_SELECTED EXTRACT_
---*---

The trial portion is over, she doesn’t need to put up with as much anymore.
Exactly. Very no-nonsense. She’s really got good control of herself.
He’s going to release all that pent up energy on the judge for his appeal. The judge for that case has some big shoes to fill.
I don’t know if the judge will allow him to get a lawyer for appeal or if he will ask for one.
Either way, I suspect his appeal isn’t going to work and may just get tossed. If he tries himself, it’s just going to be Sov Cit ramblings.
Even with an attorney, the prosecution did a fantastic job and the judge was very careful. There’s not much to appeal.
The flag in the courtroom was totally lacking a fringe?
The defendant here is the last person who should be complaining about fringe.
i don’t believe i’ve ever heard of someone getting over 700 years in a sentence.

---*---

_PROMPT_
In the comments on the trial, what kind of job is the prosecution said to have done, and how is the judge described in that same sentence? Please answer in one sentence.

_EXERCISE DATA_
---*---

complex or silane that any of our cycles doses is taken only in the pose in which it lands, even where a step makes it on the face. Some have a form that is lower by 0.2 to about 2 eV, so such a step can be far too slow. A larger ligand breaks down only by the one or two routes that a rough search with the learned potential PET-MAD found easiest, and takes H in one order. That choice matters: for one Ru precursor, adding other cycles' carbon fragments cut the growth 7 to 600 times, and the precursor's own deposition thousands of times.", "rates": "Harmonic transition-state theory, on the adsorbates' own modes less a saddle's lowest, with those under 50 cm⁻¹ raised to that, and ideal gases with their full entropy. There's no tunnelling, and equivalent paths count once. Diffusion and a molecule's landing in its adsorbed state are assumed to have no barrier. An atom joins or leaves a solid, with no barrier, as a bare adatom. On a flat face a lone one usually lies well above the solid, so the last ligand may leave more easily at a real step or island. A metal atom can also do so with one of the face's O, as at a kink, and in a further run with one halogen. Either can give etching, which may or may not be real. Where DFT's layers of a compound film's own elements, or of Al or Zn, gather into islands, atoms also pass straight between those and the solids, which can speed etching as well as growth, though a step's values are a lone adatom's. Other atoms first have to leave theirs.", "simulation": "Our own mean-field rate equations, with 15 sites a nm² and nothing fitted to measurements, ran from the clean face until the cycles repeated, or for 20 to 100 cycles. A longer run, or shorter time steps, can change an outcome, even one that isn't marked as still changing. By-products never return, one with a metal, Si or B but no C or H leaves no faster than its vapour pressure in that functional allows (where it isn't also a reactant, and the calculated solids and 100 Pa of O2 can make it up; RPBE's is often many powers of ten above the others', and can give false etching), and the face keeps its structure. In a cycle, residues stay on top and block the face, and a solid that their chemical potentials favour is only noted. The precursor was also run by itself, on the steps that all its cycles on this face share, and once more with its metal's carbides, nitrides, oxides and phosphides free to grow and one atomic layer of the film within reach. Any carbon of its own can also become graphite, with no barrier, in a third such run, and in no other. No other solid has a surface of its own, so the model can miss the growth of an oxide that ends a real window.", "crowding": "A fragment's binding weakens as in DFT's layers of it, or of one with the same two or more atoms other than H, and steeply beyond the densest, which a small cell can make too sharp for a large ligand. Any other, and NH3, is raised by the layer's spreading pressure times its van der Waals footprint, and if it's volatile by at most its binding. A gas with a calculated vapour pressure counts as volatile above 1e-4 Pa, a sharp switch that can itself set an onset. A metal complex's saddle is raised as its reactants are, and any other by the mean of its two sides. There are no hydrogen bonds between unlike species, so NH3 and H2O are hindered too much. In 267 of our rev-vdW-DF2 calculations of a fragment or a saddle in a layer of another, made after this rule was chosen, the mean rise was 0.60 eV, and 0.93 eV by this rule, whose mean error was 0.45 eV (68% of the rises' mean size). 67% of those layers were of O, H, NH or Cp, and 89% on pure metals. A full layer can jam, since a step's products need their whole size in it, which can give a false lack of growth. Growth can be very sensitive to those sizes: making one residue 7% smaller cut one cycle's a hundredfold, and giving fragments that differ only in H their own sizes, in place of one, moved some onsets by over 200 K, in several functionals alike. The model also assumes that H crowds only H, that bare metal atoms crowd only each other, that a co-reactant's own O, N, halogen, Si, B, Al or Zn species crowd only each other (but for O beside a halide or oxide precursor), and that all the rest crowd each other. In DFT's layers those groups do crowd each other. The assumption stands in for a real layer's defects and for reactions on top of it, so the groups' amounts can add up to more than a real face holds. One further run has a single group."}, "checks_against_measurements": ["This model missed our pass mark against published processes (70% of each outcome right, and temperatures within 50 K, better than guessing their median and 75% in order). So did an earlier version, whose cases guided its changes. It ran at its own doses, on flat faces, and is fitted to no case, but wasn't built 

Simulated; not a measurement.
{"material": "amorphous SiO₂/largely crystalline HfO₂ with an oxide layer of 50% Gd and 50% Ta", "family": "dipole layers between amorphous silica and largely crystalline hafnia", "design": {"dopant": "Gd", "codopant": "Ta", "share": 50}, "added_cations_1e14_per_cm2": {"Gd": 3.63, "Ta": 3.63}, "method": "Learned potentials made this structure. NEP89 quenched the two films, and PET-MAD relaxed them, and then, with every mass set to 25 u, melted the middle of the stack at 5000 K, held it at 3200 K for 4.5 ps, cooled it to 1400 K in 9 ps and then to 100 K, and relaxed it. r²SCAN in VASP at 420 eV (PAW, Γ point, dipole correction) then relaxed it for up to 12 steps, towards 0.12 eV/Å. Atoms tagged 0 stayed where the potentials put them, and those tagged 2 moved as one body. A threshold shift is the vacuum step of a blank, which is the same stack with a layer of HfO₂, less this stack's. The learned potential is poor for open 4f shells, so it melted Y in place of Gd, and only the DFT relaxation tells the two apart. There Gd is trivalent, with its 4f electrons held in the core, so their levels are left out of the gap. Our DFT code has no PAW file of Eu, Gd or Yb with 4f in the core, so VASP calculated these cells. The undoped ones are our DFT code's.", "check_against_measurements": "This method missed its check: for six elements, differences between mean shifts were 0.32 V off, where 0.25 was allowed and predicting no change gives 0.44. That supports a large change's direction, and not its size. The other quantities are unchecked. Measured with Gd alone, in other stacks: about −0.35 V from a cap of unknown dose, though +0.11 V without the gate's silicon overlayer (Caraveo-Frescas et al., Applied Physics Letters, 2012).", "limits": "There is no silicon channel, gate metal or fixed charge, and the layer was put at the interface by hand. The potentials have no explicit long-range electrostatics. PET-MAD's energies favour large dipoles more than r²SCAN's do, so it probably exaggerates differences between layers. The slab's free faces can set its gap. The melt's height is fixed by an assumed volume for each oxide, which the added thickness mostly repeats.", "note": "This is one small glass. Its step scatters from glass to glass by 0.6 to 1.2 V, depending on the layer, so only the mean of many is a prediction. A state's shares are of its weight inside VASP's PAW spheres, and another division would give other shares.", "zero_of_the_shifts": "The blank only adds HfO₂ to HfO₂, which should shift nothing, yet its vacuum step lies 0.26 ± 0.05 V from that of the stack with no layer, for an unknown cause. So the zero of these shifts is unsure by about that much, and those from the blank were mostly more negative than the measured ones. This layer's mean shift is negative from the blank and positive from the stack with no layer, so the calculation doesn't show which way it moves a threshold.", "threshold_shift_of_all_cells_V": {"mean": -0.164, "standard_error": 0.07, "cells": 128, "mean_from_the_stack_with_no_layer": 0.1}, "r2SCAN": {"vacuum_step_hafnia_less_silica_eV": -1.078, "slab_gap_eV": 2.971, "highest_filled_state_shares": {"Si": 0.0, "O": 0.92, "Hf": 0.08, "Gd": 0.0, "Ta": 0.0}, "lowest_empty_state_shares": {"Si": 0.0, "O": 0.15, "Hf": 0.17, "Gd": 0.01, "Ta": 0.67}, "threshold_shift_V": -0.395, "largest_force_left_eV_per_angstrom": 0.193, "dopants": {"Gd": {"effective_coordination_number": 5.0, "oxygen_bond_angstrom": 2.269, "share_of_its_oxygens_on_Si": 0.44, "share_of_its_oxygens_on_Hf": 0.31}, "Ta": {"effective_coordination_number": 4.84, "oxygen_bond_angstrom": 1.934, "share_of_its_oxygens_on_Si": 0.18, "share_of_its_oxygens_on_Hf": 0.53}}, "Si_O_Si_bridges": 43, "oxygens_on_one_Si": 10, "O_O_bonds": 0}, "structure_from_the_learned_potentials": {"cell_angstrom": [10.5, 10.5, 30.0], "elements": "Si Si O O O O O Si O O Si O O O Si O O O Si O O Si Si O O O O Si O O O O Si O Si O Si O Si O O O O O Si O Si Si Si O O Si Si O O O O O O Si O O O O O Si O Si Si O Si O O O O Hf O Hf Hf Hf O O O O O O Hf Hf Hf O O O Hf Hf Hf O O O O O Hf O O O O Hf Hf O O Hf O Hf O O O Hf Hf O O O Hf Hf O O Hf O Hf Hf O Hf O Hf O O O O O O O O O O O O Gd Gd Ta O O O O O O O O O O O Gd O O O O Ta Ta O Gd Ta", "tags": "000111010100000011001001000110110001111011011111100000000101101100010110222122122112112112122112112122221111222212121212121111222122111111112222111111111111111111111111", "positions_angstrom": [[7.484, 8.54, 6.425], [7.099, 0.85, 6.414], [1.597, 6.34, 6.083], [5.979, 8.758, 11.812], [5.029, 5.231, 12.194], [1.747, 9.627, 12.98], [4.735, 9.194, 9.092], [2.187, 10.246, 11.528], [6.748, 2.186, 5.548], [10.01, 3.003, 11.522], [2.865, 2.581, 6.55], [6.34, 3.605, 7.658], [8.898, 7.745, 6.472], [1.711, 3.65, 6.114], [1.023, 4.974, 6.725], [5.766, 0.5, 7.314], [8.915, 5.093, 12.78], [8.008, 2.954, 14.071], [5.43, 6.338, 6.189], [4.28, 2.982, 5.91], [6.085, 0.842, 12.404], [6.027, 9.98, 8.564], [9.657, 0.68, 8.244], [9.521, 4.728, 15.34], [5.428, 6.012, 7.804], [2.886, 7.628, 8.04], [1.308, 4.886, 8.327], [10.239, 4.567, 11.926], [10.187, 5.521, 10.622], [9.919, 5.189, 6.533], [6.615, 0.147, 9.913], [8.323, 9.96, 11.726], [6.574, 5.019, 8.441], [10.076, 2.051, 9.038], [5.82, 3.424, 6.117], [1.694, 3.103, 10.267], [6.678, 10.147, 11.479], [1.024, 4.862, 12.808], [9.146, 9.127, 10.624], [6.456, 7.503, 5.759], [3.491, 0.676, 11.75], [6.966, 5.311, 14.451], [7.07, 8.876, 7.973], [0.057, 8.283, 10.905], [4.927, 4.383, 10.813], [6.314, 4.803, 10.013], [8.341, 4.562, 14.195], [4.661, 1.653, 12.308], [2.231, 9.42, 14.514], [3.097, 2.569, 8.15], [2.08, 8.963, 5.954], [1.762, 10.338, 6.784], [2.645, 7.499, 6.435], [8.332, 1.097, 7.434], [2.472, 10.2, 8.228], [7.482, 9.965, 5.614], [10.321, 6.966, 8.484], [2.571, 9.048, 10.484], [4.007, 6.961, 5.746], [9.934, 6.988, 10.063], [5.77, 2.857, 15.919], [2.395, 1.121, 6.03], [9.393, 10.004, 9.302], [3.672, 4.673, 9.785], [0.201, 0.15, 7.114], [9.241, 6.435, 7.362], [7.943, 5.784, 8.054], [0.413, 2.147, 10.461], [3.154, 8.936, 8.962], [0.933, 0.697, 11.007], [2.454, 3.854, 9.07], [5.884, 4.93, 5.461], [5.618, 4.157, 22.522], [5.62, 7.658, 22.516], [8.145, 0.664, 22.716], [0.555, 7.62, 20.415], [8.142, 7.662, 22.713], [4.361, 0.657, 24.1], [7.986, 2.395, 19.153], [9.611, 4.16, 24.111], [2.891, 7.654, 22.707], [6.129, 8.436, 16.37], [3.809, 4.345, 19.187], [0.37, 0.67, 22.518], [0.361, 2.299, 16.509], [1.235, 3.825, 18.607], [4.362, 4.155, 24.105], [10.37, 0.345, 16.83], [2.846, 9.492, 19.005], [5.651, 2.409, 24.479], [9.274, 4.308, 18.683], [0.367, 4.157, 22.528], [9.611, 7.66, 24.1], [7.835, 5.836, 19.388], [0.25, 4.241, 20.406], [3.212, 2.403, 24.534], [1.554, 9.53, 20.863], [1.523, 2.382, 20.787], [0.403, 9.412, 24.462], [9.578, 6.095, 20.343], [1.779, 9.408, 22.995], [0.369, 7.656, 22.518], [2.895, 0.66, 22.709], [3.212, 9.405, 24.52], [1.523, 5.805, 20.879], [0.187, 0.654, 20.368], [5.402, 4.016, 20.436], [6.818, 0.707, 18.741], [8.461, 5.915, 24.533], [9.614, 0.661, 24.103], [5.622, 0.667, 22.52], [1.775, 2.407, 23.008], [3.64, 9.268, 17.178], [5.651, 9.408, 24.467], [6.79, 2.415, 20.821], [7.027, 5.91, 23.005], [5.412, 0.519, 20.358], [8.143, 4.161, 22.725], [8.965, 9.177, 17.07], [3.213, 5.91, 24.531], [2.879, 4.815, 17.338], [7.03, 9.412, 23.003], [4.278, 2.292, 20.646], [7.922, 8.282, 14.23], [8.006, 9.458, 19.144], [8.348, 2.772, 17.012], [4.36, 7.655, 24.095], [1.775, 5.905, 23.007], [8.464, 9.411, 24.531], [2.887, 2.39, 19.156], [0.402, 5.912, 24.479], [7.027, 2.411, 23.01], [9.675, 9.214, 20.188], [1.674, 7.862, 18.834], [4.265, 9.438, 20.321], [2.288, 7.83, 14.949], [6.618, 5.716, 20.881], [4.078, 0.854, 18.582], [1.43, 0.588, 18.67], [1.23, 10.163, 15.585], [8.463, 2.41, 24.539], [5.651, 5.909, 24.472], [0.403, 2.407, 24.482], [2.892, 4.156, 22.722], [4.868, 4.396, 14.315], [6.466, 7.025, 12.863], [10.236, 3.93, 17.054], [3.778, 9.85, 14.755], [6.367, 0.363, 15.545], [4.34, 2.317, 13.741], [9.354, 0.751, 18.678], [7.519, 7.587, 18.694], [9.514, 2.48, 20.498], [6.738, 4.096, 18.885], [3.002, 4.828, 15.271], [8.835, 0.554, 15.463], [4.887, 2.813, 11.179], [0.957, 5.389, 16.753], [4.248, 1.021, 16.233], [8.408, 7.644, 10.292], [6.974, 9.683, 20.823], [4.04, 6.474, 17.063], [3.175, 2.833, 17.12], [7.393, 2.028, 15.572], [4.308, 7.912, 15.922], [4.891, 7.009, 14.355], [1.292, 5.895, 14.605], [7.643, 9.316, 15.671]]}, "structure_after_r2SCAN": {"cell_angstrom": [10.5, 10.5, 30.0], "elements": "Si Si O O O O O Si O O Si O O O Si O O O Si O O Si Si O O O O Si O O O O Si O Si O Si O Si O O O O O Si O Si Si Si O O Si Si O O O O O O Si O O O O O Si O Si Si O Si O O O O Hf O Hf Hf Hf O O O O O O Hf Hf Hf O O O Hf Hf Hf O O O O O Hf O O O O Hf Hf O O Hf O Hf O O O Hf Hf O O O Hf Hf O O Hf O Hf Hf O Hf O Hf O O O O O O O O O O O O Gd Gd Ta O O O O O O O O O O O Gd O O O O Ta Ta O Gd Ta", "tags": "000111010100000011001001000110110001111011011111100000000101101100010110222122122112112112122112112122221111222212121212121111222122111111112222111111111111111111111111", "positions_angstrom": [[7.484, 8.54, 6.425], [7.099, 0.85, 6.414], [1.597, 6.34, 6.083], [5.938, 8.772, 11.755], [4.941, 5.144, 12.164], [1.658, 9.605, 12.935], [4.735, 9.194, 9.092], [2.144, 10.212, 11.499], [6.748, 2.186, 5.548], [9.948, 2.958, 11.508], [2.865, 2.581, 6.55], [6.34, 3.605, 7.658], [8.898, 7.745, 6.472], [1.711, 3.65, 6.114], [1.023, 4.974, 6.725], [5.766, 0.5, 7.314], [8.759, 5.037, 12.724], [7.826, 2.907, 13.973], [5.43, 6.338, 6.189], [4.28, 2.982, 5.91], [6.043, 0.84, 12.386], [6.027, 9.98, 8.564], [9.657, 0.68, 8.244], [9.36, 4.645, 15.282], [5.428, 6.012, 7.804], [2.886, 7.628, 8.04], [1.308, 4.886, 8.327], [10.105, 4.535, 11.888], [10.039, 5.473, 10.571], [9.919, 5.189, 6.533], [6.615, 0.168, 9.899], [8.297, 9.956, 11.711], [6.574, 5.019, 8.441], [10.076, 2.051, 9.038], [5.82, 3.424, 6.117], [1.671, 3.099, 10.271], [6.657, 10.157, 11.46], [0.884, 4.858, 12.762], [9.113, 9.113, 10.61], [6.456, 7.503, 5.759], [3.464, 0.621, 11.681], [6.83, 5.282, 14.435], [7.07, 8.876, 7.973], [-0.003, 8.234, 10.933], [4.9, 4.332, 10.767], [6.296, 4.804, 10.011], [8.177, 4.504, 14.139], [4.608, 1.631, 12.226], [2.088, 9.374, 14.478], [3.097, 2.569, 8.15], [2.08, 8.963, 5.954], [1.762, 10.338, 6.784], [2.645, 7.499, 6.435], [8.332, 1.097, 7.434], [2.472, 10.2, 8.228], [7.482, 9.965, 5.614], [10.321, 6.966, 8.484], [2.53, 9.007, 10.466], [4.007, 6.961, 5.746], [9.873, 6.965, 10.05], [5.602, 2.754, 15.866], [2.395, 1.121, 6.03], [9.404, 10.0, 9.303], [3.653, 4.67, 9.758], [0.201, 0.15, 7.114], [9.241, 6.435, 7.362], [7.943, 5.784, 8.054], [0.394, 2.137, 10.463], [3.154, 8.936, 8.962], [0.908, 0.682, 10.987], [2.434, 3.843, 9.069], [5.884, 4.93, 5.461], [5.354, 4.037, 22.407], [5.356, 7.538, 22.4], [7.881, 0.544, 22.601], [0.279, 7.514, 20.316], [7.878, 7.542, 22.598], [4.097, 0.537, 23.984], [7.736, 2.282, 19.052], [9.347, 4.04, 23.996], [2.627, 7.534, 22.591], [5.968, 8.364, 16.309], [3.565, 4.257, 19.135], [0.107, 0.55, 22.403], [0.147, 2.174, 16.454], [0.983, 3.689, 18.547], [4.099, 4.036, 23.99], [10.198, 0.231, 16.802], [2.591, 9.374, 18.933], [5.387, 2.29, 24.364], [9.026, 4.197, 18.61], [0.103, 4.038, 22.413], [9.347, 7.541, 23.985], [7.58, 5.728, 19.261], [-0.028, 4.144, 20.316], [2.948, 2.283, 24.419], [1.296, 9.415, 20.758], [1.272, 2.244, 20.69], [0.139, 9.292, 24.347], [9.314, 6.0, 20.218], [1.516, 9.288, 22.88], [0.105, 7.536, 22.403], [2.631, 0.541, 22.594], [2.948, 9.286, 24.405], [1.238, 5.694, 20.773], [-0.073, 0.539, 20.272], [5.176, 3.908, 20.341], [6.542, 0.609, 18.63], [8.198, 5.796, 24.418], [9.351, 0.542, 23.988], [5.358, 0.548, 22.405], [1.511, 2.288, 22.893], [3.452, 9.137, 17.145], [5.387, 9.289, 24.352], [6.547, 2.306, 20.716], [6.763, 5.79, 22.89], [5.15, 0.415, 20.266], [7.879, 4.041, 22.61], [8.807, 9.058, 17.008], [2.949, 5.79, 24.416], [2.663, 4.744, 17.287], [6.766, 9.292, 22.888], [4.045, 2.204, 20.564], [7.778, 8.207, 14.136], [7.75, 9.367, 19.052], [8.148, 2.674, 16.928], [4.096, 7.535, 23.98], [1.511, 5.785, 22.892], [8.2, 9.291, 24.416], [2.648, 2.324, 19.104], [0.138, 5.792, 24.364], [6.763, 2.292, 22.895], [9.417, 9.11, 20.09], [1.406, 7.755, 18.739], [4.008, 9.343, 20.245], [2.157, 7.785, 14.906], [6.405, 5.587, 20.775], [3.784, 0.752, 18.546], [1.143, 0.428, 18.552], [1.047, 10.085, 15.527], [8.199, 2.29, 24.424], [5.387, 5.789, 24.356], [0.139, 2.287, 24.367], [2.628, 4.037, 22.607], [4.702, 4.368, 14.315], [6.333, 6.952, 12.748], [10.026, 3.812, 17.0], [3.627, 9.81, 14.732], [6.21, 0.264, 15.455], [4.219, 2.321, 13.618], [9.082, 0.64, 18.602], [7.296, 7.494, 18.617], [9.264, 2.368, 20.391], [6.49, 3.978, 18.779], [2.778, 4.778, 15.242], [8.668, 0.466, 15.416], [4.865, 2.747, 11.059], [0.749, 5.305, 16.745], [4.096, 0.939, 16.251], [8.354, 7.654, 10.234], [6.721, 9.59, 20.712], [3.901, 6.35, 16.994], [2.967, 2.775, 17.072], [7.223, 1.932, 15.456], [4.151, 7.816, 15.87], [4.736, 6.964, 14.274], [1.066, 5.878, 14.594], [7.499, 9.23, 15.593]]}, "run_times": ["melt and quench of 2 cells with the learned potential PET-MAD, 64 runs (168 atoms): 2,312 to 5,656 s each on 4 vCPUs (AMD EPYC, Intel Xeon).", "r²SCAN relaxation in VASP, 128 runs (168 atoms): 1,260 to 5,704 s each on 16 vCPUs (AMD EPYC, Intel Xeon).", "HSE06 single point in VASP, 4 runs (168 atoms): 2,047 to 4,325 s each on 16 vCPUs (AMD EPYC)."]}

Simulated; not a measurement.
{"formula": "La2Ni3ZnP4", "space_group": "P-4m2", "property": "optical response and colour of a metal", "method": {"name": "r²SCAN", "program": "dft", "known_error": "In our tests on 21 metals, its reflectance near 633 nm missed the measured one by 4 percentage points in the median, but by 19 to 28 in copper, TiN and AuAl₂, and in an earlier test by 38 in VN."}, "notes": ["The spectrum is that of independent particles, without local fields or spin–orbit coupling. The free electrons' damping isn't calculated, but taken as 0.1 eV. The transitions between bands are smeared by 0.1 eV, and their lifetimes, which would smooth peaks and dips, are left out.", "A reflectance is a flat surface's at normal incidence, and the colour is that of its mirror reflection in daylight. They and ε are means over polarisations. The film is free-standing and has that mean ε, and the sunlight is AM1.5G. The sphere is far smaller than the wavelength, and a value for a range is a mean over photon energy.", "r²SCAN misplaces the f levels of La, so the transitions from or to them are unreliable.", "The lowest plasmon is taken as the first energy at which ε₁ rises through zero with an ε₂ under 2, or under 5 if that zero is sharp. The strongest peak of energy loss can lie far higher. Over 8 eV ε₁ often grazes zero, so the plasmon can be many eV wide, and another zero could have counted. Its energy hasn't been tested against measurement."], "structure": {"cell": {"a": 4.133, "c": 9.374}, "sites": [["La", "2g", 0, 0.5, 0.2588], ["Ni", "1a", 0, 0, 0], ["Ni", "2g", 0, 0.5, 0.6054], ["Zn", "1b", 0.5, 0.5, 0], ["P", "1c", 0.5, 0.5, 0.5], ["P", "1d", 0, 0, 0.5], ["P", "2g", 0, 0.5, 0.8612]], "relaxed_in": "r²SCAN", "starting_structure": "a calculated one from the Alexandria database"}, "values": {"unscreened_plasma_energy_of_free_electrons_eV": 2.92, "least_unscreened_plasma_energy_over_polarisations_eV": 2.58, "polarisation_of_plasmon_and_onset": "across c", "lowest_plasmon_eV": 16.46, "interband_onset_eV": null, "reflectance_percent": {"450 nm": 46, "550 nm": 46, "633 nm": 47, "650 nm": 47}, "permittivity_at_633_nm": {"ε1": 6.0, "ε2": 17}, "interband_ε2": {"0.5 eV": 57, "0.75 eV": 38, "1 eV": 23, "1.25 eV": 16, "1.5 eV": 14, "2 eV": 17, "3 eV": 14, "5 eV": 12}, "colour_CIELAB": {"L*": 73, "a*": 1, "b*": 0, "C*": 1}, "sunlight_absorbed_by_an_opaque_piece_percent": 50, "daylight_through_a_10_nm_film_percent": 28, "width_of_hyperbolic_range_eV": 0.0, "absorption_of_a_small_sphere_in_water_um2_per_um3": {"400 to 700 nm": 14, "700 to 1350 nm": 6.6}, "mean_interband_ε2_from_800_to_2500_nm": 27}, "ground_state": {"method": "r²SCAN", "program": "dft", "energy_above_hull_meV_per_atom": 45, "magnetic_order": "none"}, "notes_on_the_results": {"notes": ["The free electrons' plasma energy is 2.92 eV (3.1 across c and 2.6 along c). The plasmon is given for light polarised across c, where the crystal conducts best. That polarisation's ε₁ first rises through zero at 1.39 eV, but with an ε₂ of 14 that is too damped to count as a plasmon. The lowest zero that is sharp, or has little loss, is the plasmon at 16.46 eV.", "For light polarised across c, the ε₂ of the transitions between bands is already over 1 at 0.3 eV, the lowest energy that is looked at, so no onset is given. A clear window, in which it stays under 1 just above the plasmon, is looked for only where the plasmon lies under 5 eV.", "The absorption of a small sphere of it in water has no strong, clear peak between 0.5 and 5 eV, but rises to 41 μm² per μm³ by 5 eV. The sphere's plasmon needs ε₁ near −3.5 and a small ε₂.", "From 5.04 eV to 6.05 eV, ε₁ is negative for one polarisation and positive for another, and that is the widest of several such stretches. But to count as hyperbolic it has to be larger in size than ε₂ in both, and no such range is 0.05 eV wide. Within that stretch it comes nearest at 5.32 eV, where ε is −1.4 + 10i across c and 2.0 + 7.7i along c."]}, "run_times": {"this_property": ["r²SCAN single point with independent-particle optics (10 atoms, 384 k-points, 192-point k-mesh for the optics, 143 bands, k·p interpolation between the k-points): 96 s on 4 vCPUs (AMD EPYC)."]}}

---*---

_SOLUTION TO THIS TASK_
The prosecution did a fantastic job and the judge was very careful.